In February, during lunch at the middle school and high school and continuing monthly through the end of the year, the TYB team plans to reacquaint students and staff with all of the services offered. Prime and Stebbins, with help from the TYB interns and the SPHS Peer Mediators and SPMS Updstanders, will be setting up decorative tables with games, free t-shirts, bookmarks, and stress-reducing squishy toys. All these activities and resources are designed to meet student needs in different ways.
To help guide educators in meeting student needs, TYB specialists also have led professional development presentations for teachers and staff on suicide prevention, self-care and LGBTQ+ competency training. Outside of school, the team also works on building community partnerships to increase mental health support with organizations like the City of South Pasadena and the South Pasadena Police Department, among others.

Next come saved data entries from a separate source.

First-principles data

compound	space group	method	V/N [Å³/atom]	measured
TaVO5	I4mm	DFT (PBE)	17.4	TaVO5 (Pnma): volume = 16.19 Å³/atom (diffraction)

## MgSc$_{4}$Zr [P4/mmm], point defect Nb$_\text{Sc}$ (next to 8 Sc and 4 Zr), substitution level 1/16
r2SCAN meta-GGA results
lattice constant a: 3.237 Å
lattice constant c: 13.55 Å
mean distance from the doped site to its 12 nearest neighbours: 3.171 Å
change in volume per atom: -1.742 %

## GaAl$_{4}$AsSb$_{4}$ [R3m]
PET-OMat-S (machine-learned potential) results
remark: without LO-TO splitting
highest zone-center phonon frequency: 348 cm⁻¹

## TaNb2VN4 [P-6m2], (11-20) surface, 4.3 Å film
DFT (PBEsol) results
density of states within about 0.2 eV of the Fermi level: 0.777 states/eV per atom

## Sr2MgRhO6 [I4/m], neutral O vacancy (6-fold site), 30-atom cell, from the pure elements
r2SCAN meta-GGA results
remark: not the ground state; doubtful
formation energy: 1.8 eV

{"compound": "Fe9Al2Ge", "space_group": "P-3m1", "method": "GGA-PBEsol", "ΔH_f [eV atom⁻¹]": -0.17}
{"compound": "ordered Ta0.5Nb0.5VGe0.5Si0.5", "space_group": "Pm", "method": "PET-OMat-S (machine-learned potential)", "ΔH_f [eV atom⁻¹]": -0.52}
{"compound": "CoAgInSb", "space_group": "P2/m", "method": "GGA-PBEsol", "ΔH_f [eV atom⁻¹]": 0.09}
{"compound": "PuGe3", "space_group": "Pm-3m", "method": "GGA-PBEsol", "remark": "not the ground state", "ΔH_f [eV atom⁻¹]": -0.54}
{"compound": "PbCu2O2", "space_group": "I41/amd", "method": "r2SCAN meta-GGA", "ΔH_f [eV atom⁻¹]": -0.73}
{"compound": "HfSnPt2S8", "space_group": "C2/m", "system": "C2/m-ordered, unlike-pair fraction 33%", "method": "LAK", "remark": "doubtful: it includes the strain energy of another functional's geometry", "ΔH_f [eV atom⁻¹]": -0.81}
{"compound": "KCdBiBr6", "space_group": "P312", "method": "DFT-LDA", "ΔH_f [eV atom⁻¹]": -1.28}
{"compound": "Hf2TiGe2", "space_group": "P4/mbm", "method": "BEEF-vdW", "ΔH_f [eV atom⁻¹]": -0.64}
{"compound": "ZnS2C2Se6F6", "space_group": "R-3", "method": "r2SCAN+D3(BJ)", "ΔH_f [eV atom⁻¹]": -0.67}
{"compound": "Ba2LuBiO6", "space_group": "C2/m", "method": "DFT-LDA", "remark": "doubtful: it includes the strain energy of another functional's geometry", "ΔH_f [eV atom⁻¹]": -2.77}
{"compound": "Be2CdTe3", "space_group": "I4/mmm", "method": "MS-PBEl", "remark": "doubtful: it includes the strain energy of another functional's geometry", "ΔH_f [eV atom⁻¹]": 0.07}
{"compound": "HgZn3S2Se2", "space_group": "Pmm2", "method": "r2SCAN+rVV10", "remark": "doubtful: it includes the strain energy of another functional's geometry", "ΔH_f [eV atom⁻¹]": -0.72}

Students have been receptive to the new resources and responsive to accessing mental health supports on campus, as evidenced by self-referral and self-advocacy to access TYB services. Every two years SPUSD students complete the California Healthy Kids survey. Since the start of the TYB program, the survey data generally has shown reduced levels of anxiety and depression. The results ebb and flow, but the most meaningful data has been qualitative based on feedback provided from students directly to our Train Your Brain specialists. Students have expressed that TYB services are helpful, which has led to informing friends in need about the services available on campus.
Initially, a grant from the South Pasadena Educational Foundation (SPEF) funded the Train Your Brain program. After the first three years of implementation, financial support for the program transferred from SPEF to the District with funding provided by state and federal grants.
School districts like SPUSD do not receive funding for programs like this so support must come from grants to pay for the services. Districts with higher proportions of foster youth, low-income families, and English Language Learners, for example, receive significantly more dollars per student than districts with fewer students in those demographics. The Los Angeles County Office of Education also offers training/professional development, materials and information about effective student mental health programs and PBIS.